Monday, June 2, 2014
On April 11, 2014 we issued a report titled “Shifting Stages: Stage 2 in Sight”. A review is below:
• Still overweight stocks, but leadership shift since late February suggests a topping process remains likely.
• Buying of equity should be deferred as the market approaches a weaker stage.
In our Economic Outlook for 2014, we noted that the calendar year could be divided into stages, with Stage 2 possibly experiencing the biggest correction since at least 2011, but we would wait for technical indicators to confirm the uptrend had been broken before taking any (if any at all) defensive action.
As discussed in previous reports, “the risk and the reward for the stock market will not be beginning to end, but rather during the year.” The price action of the stock market for 2014 is expected to be far less linear than 2013 and, instead, be defined by stages.
•Stage 1 (January to April?) – Leading into a cyclical bull-market peak, this stage has been characterized by momentum, and a Growth bias over Value.
•Stage 2 (April to September?) – A significant stock market decline characterized by relative out-performance of low-beta selections and dividend payers with reasonable valuations.
•Stage 3 (September to December?) – Following a bear market bottom, the magnitude of the decline will be important in determining sector and asset class leadership, but high-beta selections and a mean-reversion theme are likely.
An update on Stage 2
In May, the Dow Jones Industrial Average (DJIA) and the S&P 500 were up 2.1% and 0.8%, respectively. Given that there was an expectation of market stalling around this time, ultimately leading to market weakness, it is appropriate to review and update our indicators.
There has been, deservedly so, much media attention placed on the recent highs of the popular large-cap stock market indices. Though, in this case, the price of the popular indices does not necessarily tell the tale of what is going on under the surface. The continued coverage of new highs being made in the market is a distraction as to how the stock market is rising. Rather than displaying signs of a strong expansion in demand for stocks, the price gains have been based largely on a drop in selling. The price of stocks, like the price of anything, is based on Demand and Supply. While Supply (selling) has been virtually nonexistent, the amount of Demand (buying) has only managed to incrementally outpace selling.
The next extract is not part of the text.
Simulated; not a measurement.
{"formula": "Sr3CaO4", "space_group": "Cmmm", "property": "point defect", "of": {"defect": "La on Ca's site"}, "method": {"name": "HSE06 supercell at one k-point, with the atoms held where r²SCAN left them after a search in PBEsol, and corrected for its size", "program": "VASP 6.6.1, with our DFT code for the band gap and the permittivities, and pydefect 0.10.1 for the correction"}, "notes": ["Charges from +1 to −1 were calculated, in a supercell of 48 atoms whose images lie 9.5 Å apart. There, at one mean-value k-point, away from Γ, VASP relaxed ten defect structures with PBEsol, and then, with r²SCAN, the best at each charge that the defect held. A relaxation stops, often at its first step in the second functional, once it is predicted to gain under 4 meV more in the first or 8 meV in the second, and that gain is counted. One that runs out of steps may have up to 50 meV left. The size correction (after Kumagai and Oba) uses a static permittivity of 17.9 to 18.6 by axis.", "Only the nearest neighbours are listed, so longer bonds may be left out.", "The remaining notes are on the crystal's structure and ground state.", "The gap in r²SCAN is typically 20 to 30% too narrow, by our tests."], "caution": "Some of these results are doubtful; see the notes after them.", "values": {"host_band_gap_eV": 4.81, "stable_charges": [1, 0], "transition_levels": [{"charges": "+1/0", "above_valence_band_eV": 4.79, "below_conduction_band_eV": 0.02, "kind": "shallow donor"}]}, "structure": {"cell": {"a": 7.181, "b": 10.146, "c": 3.587}, "sites": [["Sr", "2a", 0, 0, 0], ["Sr", "4f", 0.25, 0.25, 0.5], ["Ca", "2b", 0.5, 0, 0], ["O", "4h", 0.2589, 0, 0.5], ["O", "4i", 0, 0.2551, 0]], "relaxed_in": "r²SCAN", "starting_structure": "a calculated one from the Alexandria database"}, "ground_state": {"method": "r²SCAN", "program": "our DFT code", "energy_above_hull_meV_per_atom": 27, "magnetic_order": "none"}, "notes_on_the_results": {"notes": ["VASP then ran HSE06 on two of the defect's structures and on the perfect cell, with the atoms held. Those are the states that were stable in r²SCAN or might become so, with any other spin that lay lowest in PBEsol but that neither of the two could hold, and the hybrid hasn't tested any other charge. The valence-band top is the perfect cell's highest level, moved by r²SCAN's step from its k-point to the true top, and the gap of 4.8 eV is HSE06's by our DFT code.", "As the Fermi level rises through the gap, the defect's charge goes from +1 to 0. (+1/0) is shallow: no deeper state of its electron was found, and a hydrogen-like model with a calculated band mass of 0.54 free-electron masses binds it by roughly 0.022 eV. No negative state was found to be stable in the gap.", "Counting from the valence-band top, the study from r²SCAN's energies, in the same gap, has (+1/0) shallow, about 0.022 eV from the conduction-band bottom by a hydrogen-like model.", "At a charge of +1, it has 6 O at 2.47 Å, where Ca had 6 O at 2.49 Å.", "In HSE06 some of the charge is in a band at a charge of 0, so that state is left out.", "Where La has a partly filled d or f shell, its levels are less sure, since its structures and spins come from semilocal functionals, and a hybrid too can misplace such a shell. At a charge of −1 the extra electrons spread widely from each of the search's usual starting structures that settled in PBEsol, whose conduction band lies too low. So four distorted starting structures were relaxed again at a k-point where that band lies 0.64 eV higher. None gave a settled structure with those electrons localised in the gap. A DX centre isn't ruled out.", "These further numbers aren't settled. A state at a charge of 0 isn't counted, since some of the charge is in a band. If it is counted, then by HSE06's own states, at +1 and 0, (+1/0) lies 0.04 eV below the conduction-band bottom. The energy of so spread an electron depends on the cell. At its one k-point, the perfect crystal's lowest empty level lies 0.43 eV above the conduction-band bottom, and the electron gains up to 0.17 eV by exchange with itself.", "A shallow level's depth isn't the hybrid's own, since the model takes its mass and permittivity from the study in r²SCAN. HSE06 often makes so wide a gap too narrow, by a few tenths of an eV or, in the widest, by over 2 eV, so levels may lie further from one edge or both than is given, and one just inside the true gap may be missed."], "on_the_method": {"known_error": "Twenty donors' levels were 0.13 eV from measured ones on average, but the eight deeper than 0.1 eV were 0.3 off and the worst 1.2."}}, "run_times": {"this_property": ["Our DFT code, r²SCAN single point (8 atoms, 80 k-points): 5 s on 4 vCPUs (AMD EPYC).", "Our DFT code, HSE06 single point with band energies, 2 runs (8 atoms, 54 k-points, bands at 1 k-point): 17 to 18 s each on 16 vCPUs (AMD EPYC).", "Our DFT code, r²SCAN single point with band energies (8 atoms, 128 k-points, bands at 4 k-points): 6 s on 4 vCPUs (AMD EPYC).", "Our DFT code, r²SCAN DFPT Γ-point phonons, permittivity and Born charges with their ground state (8 atoms, 80 k-points, further k-points of its own for the field's response): 9 s on 16 vCPUs (AMD EPYC).", "pydefect, finite-size charge corrections, 10 runs: 2 s each on 4 vCPUs, summing to 20 s.", "Its runs, timed or not, include those on the perfect crystal, and the semilocal search for the defect's structures."]}}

Higher prices have not drifted in that direction due to robust demand, rather they have done so because there have been no sellers. This is not exactly the ideal situation to support a significant move higher. As importantly, the lack of demand leaves the market vulnerable to an increase in selling
For example, at recent highs in the S&P 500, 21.7% of stocks were at or within 2% of their 52-week highs. But, at the early April high, the percent was at 31.7%. There are fewer stocks participating in pushing up index prices, a common sign of market deterioration. At the same time, a rising progression is apparent in the percentage of stocks down 20% or more from their 52-week highs: from 15.5% to 18.6% to 20.6% at the April 2nd, May 13th and recent market highs, respectively. More and more stocks are slipping into their own bear markets while fewer and fewer stocks are supporting the index level. All this suggests a rally based on increasingly selective strength. Thus, investors should be concerned about a stock market correction over coming months.
Bottom Line: We reiterate that we are not calling a new long-term bear market. But because you have tasked us with protecting your principal, raising cash and/or deferring new stock market investments appears to be prudent. We suspect that this bull-market has years to run, which allows us to be protective now – in the short-term – and more comfortably raise equity exposure later, whether it be after a correction by price, or after a correction of time (i.e a sideways movement for the markets over a period of months).